= TASK OBJECTIVE =
List every item on the agenda in the meeting minutes below that has a person's name in parentheses, and include that name with each item.

May 15, 2019

Yellowbrick Advisory Board Meeting Held on May 15, 2019 from 2030-2230 EST via Video Conference Call. Minutes taken by Benjamin Bengfort.

Attendees: Edwin Schmierer, Kristen McIntyre, Larry Gray, Nathan Danielsen, Adam Morris, Prema Roman, Rebecca Bilbro, Tony Ojeda, Benjamin Bengfort.

Agenda

A broad overview of the topics for discussion in the order they were presented:

  1. Welcome and introduction (Benjamin Bengfort)

  2. Officer nominations

  3. Advisor dues and Yellowbrick budget

  4. PyCon Sprints debrief (Larry Gray)

  5. Summer 2019 contributors and roles

  6. Google Summer of Code (Adam Morris)

  7. Yellowbrick v1.0 milestone planning

  8. Project roadmap through 2020

  9. Proposed amendment to governance: mentor role (Edwin Schmierer)

  10. Other business

Votes and Resolutions

Officer Elections

During the first advisory board meeting of the year, officers are nominated and elected to manage Yellowbrick for the year. The following nominations were proposed:

Nominations for Chair:

  • Rebecca Bilbro by Benjamin Bengfort

Nominations for Secretary:

  • Benjamin Bengfort by Rebecca Bilbro

Nominations for Treasurer:

  • Edwin Schmierer by Rebecca Bilbro

Motion: a vote to elect the nominated officers: Rebecca Bilbro as Chair, Benjamin Bengfort as Secretary, and Edwin Schmierer as Treasurer. Moved by Nathan Danielsen, seconded by Adam Morris.

The motion was adopted unanimously.

Operating Budget

The following operating budget is proposed for 2019.

Last year’s budget consisted of only two line items, which we believe will also primarily contribute to this year’s budget. The total budget is $266.49 we have 9 advisors this year, therefore the dues are $29.61 per advisor.

Budget breakdown:

Description

Frequency

Total

Name.com domain registration (scikit-yb.org)

= SUPPLIED DATA =
Neural-network predictions for materials that may not exist (not simulated directly):

When orthorhombic CsKLiI$_3$ (space group Cmcm) is calculated with ML-HSE06 hybrid DFT, the predicted bandgap energy is 4.88 eV.

We ran ML-HSE06 hybrid DFT on monoclinic SrY$_2$NpO$_6$ (space group Cc) and found that its predicted bandgap energy is 3.65 eV.

When Sr3BeBr8 (space group C222) is calculated with ML-HSE06 hybrid DFT, the predicted bandgap energy is 5.52 eV.

We ran ML-G0W0 with spin-orbit coupling on Cd3BeSe4 (space group I-42m) and found that its predicted bandgap energy is 2.27 eV.

When RbWO(P2O7) (space group P21/c) is calculated with ML-HSE06 hybrid DFT, the predicted bandgap energy is 2.78 eV.

We ran ML-HSE06 hybrid DFT on monoclinic Hf$_7$TeO$_{16}$ (space group Pc) and found that its predicted bandgap energy is 4.34 eV.

When tetragonal Zn$_{32}$Cu$_2$SnPtS$_{34}$ (space group I$\bar{4}$2m) is calculated with ML-GW (G₀W₀@r2SCAN), the predicted bandgap energy is 1.12 eV.

We ran ML-HSE06 hybrid DFT on cubic Ca$_3$MoO$_6$ (space group Ia$\bar{3}$) and found that its predicted bandgap energy is 3.92 eV.

When triclinic HfTaNbIn$_2$SiO$_{12}$ (space group P$\bar{1}$) is calculated with ML-HSE06 hybrid DFT, the predicted bandgap energy is 4.41 eV.

We ran ML-HSE06 hybrid DFT on tetragonal NaSrNi$_2$F$_8$ (space group I$\bar{4}$) and found that its predicted bandgap energy is 1.85 eV.

We ran ML-HSE06 hybrid DFT on monoclinic NaBaB$_5$O$_9$ (space group P2$_1$/c) and found that its predicted bandgap energy is 6.99 eV.

When orthorhombic ClF$_5$ (chlorine pentafluoride) (space group Cmc2$_1$) is calculated with ML-HSE06 hybrid DFT, the predicted bandgap energy is 5.34 eV.

When monoclinic Ba$_2$ZnGeN (space group P2$_1$/m) is calculated with ML-HSE06 hybrid DFT, the predicted bandgap energy is 0.00 eV.

We ran ML-HSE06 hybrid DFT on rhombohedral Ba$_3$W$_2$O$_9$ (space group R$\bar{3}$m) and found that its predicted bandgap energy is 4.68 eV.

When orthorhombic Ca$_3$SmEuN$_3$Cl$_2$ (space group Pna2$_1$) is calculated with ML-HSE06 hybrid DFT (remark: 4f levels left out), the predicted bandgap energy is 1.51 eV.

When K2LiRhF6 (space group Fm-3m) is calculated with ML-HSE06 hybrid DFT, the predicted bandgap energy is 4.42 eV.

ML-r2SCAN and HSE06 gives As₂CuO₈Sr₂ (I4̄m2, No. 119) an electronic permittivity of 2.9.
ML-r2SCAN and r2SCAN+rVV10 predicts that Cs2TlSb7 (P-1) has an electronic permittivity of 9.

According to ML-r2SCAN+rVV10, WCrSiO₈ (space group C222₁) has a m_h* of 4.0 mₑ.

At the ML-HSE06+SOC level, the In₀.₁₈₇₅Ga₀.₈₁₂₅As₀.₃₇₅Sb₀.₆₂₅/AlAs₀.₀₆₂₅Sb₀.₉₃₇₅ heterojunction, coherently strained to (001)-oriented InP (remark: this method failed a lab check) shows a VBO (In₀.₁₈₇₅Ga₀.₈₁₂₅As₀.₃₇₅Sb₀.₆₂₅ relative to AlAs₀.₀₆₂₅Sb₀.₉₃₇₅) of 0.24 eV.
Estimates from a network trained on simulations for possibly hypothetical materials (not calculations).

hexagonal Cd7Sn(BO3)6 (P63/mmc, #194), at 300 K by ML-r²SCAN → Γ_4ph as a percentage of Γ_total for heat-carrying phonons 11.4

Estimates from a network trained on simulations for known or invented materials.

Task: estimate the ML-DFT (r2SCAN) result for a-Ga59Hf22Si19 (at.%) (remark: a learned potential made the glass).
Answer: material density 8.3 g/cm3

Task: estimate the ML-DFT (r2SCAN) result for Ca2 Cl1 Eu1 F7 K1 [I4/mmm].
Answer: electron effective mass m* 32 m0

Task: estimate the ML-DFT (r2SCAN) result for a-Fe90Nb8Si2 (at.%) (remark: a learned potential made the glass).
Answer: E_form 0.1 eV per atom

Task: estimate the ML-DFT (r2SCAN) result for As2 Ba4 Te1 [P-4] (at 300 K).
Answer: lattice thermal conductivity κ_pure of isotopically pure material 1.0 W/(m·K)

Q: What does ML-DFT (r2SCAN) give for a-Co43Cr29Zr13B15 (at.%) (remark: a learned potential made the glass; the modulus is about 15% above a fully relaxed glass's)?
A: The Young's modulus of elasticity is 142 GPa.

Q: What does ML-r2SCAN with HSE06's shift give for non-crystalline Si28S72 (at.%) (remark: a learned potential made the glass; this method failed a lab check)?
A: The estimated E_Tauc is 3.3 eV.

Q: What does ML-r2SCAN+rVV10 give for Rb3Ce3HgB8 [R-3m]?
A: The Drude plasma frequency is 1.8 eV.

Task: estimate the ML-r2SCAN+rVV10 with HSE06 band edges result for 1L-PtS2 in contact with Mg(0001) (remark: this method failed a lab check).
Answer: Schottky barrier Φ_n 1.2 eV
Predictions of a model fitted to DFT for known or invented materials (not calculations):

When La2Pd2In (P4/mbm) is calculated with ML-r²SCAN, the position of the reflectivity dip is 488 nm.
We ran ML-r²SCAN+rVV10 on In6Se3F2 (R-3m) and found that its phonon free energy at 1000 K is -526 meV atom⁻¹.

Estimates, from a fitted model

Columns: ML-estimated band gap [eV]; ML-estimated thermal conductivity [W m⁻¹ K⁻¹]; ML-estimated average atomic volume [Å³ per atom]; ML-estimated melting point [K]; ML-estimated bulk modulus [gigapascals]
P6$_{3}$mc Hg$_{0.92}$Co$_{0.08}$S: 1.48, 0.72, 24, 948, 52
P21/c NaS6Sb: 2.12, 1.05, 24, 638, 16.8
GeLi$_{2}$Se$_{4}$Sr: 2.54, 1.54, 24, 1217, 35.9
NaV3Cu5O13: 1.82, 1.91, 11.8, 1244, 86
Au$_{0.75}$Al$_{0.25}$Br: 2.89, 0.54, 28, 542, 16.9
P2/c InTaS4: 1.50, 1.94, 22, 1339, 45.9
GaAs$_{0.06}$P$_{0.94}$: 2.18, 37.5, 20, 1606, 85
Sc$_{0.46}$Al$_{0.54}$N: 4.01, 13.3, 11.2, 2386, 173
La6TeO12: 4.05, 2.37, 15.8, 2368, 134
In$_{0.001}$SeGe$_{0.999}$: 1.17, 1.97, 23, 890, 36.5
Cs$_{2}$I$_{6}$Pb: 1.69, 0.329, 46, 774, 10.5
Zn9In3As7O15: 2.38, 2.84, 15.8, 1353, 83
Ni$_{0.04}$Cu$_{0.96}$HIO$_{4}$: 2.45, 1.50, 12.5, 775, 40.3
CuSe$_{4}$TaTl$_{2}$: 1.67, 0.55, 27, 993, 23.6
Cs$_{2}$Sn$_{3}$Te$_{8}$Zn: 1.16, 0.481, 39, 858, 15.4
Pb$_{0.1}$Sn$_{0.9}$I$_{4}$: 2.09, 0.398, 46, 455, 9.1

Learned estimates of DFT results

At the ML-r2SCAN level, tetragonal TiAlSbO6 (space group P42nm) shows a maximum energy harvesting figure of merit of 0.82 GPa.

# Surrogate-model predictions for possibly hypothetical materials (not first-principles results)

| Compound | Space group | Theory | Highest longitudinal piezoelectric constant e [C m⁻²] |
|---|---|---|---|
| ZnLaPTe | R3m | ML-r2SCAN+rVV10 and r2SCAN | 0.43 |
| RhAlSe3 | Pm, no. 6 | ML-r2SCAN+rVV10 and r2SCAN | 0.33 |
| Ba2Cu2Ag3AuSe2S6 | P1, no. 1 | ML-r2SCAN+rVV10 and r2SCAN | 0.37 |
| RbClO2Br2 | Pca21, no. 29 | ML-r2SCAN | 0.17 |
Machine-learning estimates for known or invented materials

Sr2SiSb4S10 in P42/mbc / ML-r²SCAN+rVV10 / mean phonon frequency: 191 cm-1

{"formula": "SrZnGa2S5", "sg": "R-3c", "xc": "ML-r2SCAN", "high-frequency relative permittivity": 5.05}
{"formula": "YCd2AsSe2", "sg": "Pc", "xc": "ML-r2SCAN", "electronic dielectric permittivity ε_el (r2SCAN meta-GGA)": 7.88}
{"formula": "Ag2SnTe2S", "sg": "Cmc21", "xc": "ML-r2SCAN+rVV10", "remark": "without LO-TO splitting", "highest optical phonon frequency at Γ [cm-1]": 293}
{"formula": "MgGa2S4", "sg": "C2/c", "case": "neutral Ga vacancy, Ga-rich", "xc": "ML-r2SCAN", "E_f [eV]": 4.51}
{"formula": "(2 1 0) TaCoBi surface", "sg": "Pnma", "xc": "ML-r2SCAN", "surface energy [J/m²]": 0.49}
{"formula": "nitrogen in aluminum at 800 K", "xc": "ML-r2SCAN", "ΔG_seg at grain boundaries [eV]": -0.32}
{"formula": "amorphous Se50S35Ge15", "xc": "an ML model of a learned potential", "specific mass [g/cc]": 3.28}
{"formula": "HfRhZnGa", "sg": "P42/mmc", "xc": "ML-r2SCAN", "Drude plasma frequency [eV]": 4.23}
{"formula": "AgCd2GaSe4", "sg": "Pmn21", "xc": "ML-HSE06", "predicted bandgap energy [eV]": 1.56}
{"formula": "cubic ErNiSb (110) on top of cubic ErNiSb (100)", "xc": "ML-r2SCAN+rVV10 with HSE06 band edges", "remark": "4f levels left out", "valence band offset of the film with respect to the substrate [eV]": 0.02}
{"formula": "Mn2SnSiO6", "sg": "I41/acd", "case": "(100) surface, from the bulk band edges", "xc": "ML-r2SCAN+U", "E_vac − E_VBM [eV]": 6.02}
{"formula": "KTl4In5Se10", "sg": "I4/mcm", "xc": "ML-r2SCAN+rVV10", "electron effective mass m* [m₀]": 0.41}
{"formula": "Sc3Ni3Al", "sg": "Cmcm", "xc": "ML-r2SCAN", "Drude plasma frequency [eV]": 3.24}
{"formula": "KMg2Au3", "sg": "P312", "xc": "ML-r2SCAN", "Drude plasma frequency [eV]": 4.87}
{"formula": "Dy2HfO5", "sg": "P-1", "xc": "ML-r2SCAN, quasi-harmonic to first order", "average linear CTE at 300 K (r2SCAN) [ppm/K]": 6.7}
{"formula": "YOS", "sg": "Cmce", "case": "pair of O_S and S_O antisite defects, charge: 0", "xc": "ML-r2SCAN", "site-exchange energy for two neighboring atoms [eV]": 3.55}
{"formula": "Fe2GaGe", "sg": "Fm-3m", "case": "pair of Ga_Ge and Ge_Ga antisite defects, charge: 0", "xc": "ML-r2SCAN", "site-exchange energy for two neighboring atoms [eV]": -0.15}
{"formula": "F-43m GaSb(110) on I4/mmm SnF4(001)", "xc": "ML-r2SCAN+rVV10 with HSE06 band edges", "valence band offset of GaSb with respect to SnF4 [eV]": 5.45}
{"formula": "GeSi3O8", "sg": "P3221", "case": "Al on Ge's site", "xc": "ML-r2SCAN with HSE06 band edges", "remark": "further charges may be stable", "E(0/1-) - E_VBM [eV]": 2.36}
{"formula": "AlAs/Al0.1875Ga0.8125As0.125Sb0.875 on InAs(110)", "xc": "ML-HSE06 + SOC", "remark": "this method failed a lab check", "valence band offset of AlAs with respect to Al0.1875Ga0.8125As0.125Sb0.875 [eV]": -0.79}
{"formula": "SrHClF2", "sg": "P21/m", "xc": "ML-HSE06", "predicted bandgap energy [eV]": 7.14}
{"formula": "Ba3Ga4O9", "sg": "P-1", "xc": "ML-r2SCAN0", "high-frequency relative permittivity": 2.96}
{"formula": "Tc3Pt on top of amorphous Al2O3, interfacial oxygen 4.5 nm⁻²", "xc": "ML-r2SCAN", "remark": "a learned potential made the glass", "unrelaxed work of adhesion [J/m²]": 2.00}
{"formula": "La4CuC2Sb", "sg": "P-6m2", "xc": "ML-r2SCAN", "Drude plasma frequency [eV]": 2.18}
{"formula": "amorphous S40Se18Ge17Si14Sb11", "xc": "an ML model of a learned potential", "specific mass [g/cc]": 3.20}
{"formula": "ZnS (110)–Au3In interface", "xc": "ML-r2SCAN", "interfacial energy [J/m²]": 0.60}
{"formula": "AgCuInGaTe4", "sg": "I-4", "case": "Sn on In's site", "xc": "ML-HSE06", "remark": "further charges may be stable", "E(0/1-) - E_VBM [eV]": 1.02}
{"formula": "Si6AuIn", "sg": "Pm-3", "case": "(201) surface", "xc": "ML-PBEsol", "electron work function [eV]": 4.57}
{"formula": "(1 0 0) Tl2Cd7Te10 surface", "sg": "C2", "xc": "ML-r2SCAN+rVV10", "surface energy [J/m²]": 0.35}
{"formula": "Y6CuAg2", "sg": "P-62m", "xc": "ML-r2SCAN+rVV10", "B_0 [GPa]": 58}
{"formula": "AlV3O9", "sg": "P21/m", "xc": "ML-r2SCAN", "κ_L (avg., isotopically pure, 300 K, r2SCAN-BTE) [W/mK]": 4.4}
{"formula": "amorphous Co48B28Fe12Al12", "xc": "ML-r2SCAN", "remark": "a learned potential made the glass", "formation energy relative to the pure elements [eV atom⁻¹]": -0.09}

= ANSWER SECTION =
- Welcome and introduction (Benjamin Bengfort)
- PyCon Sprints debrief (Larry Gray)
- Google Summer of Code (Adam Morris)
- Proposed amendment to governance: mentor role (Edwin Schmierer)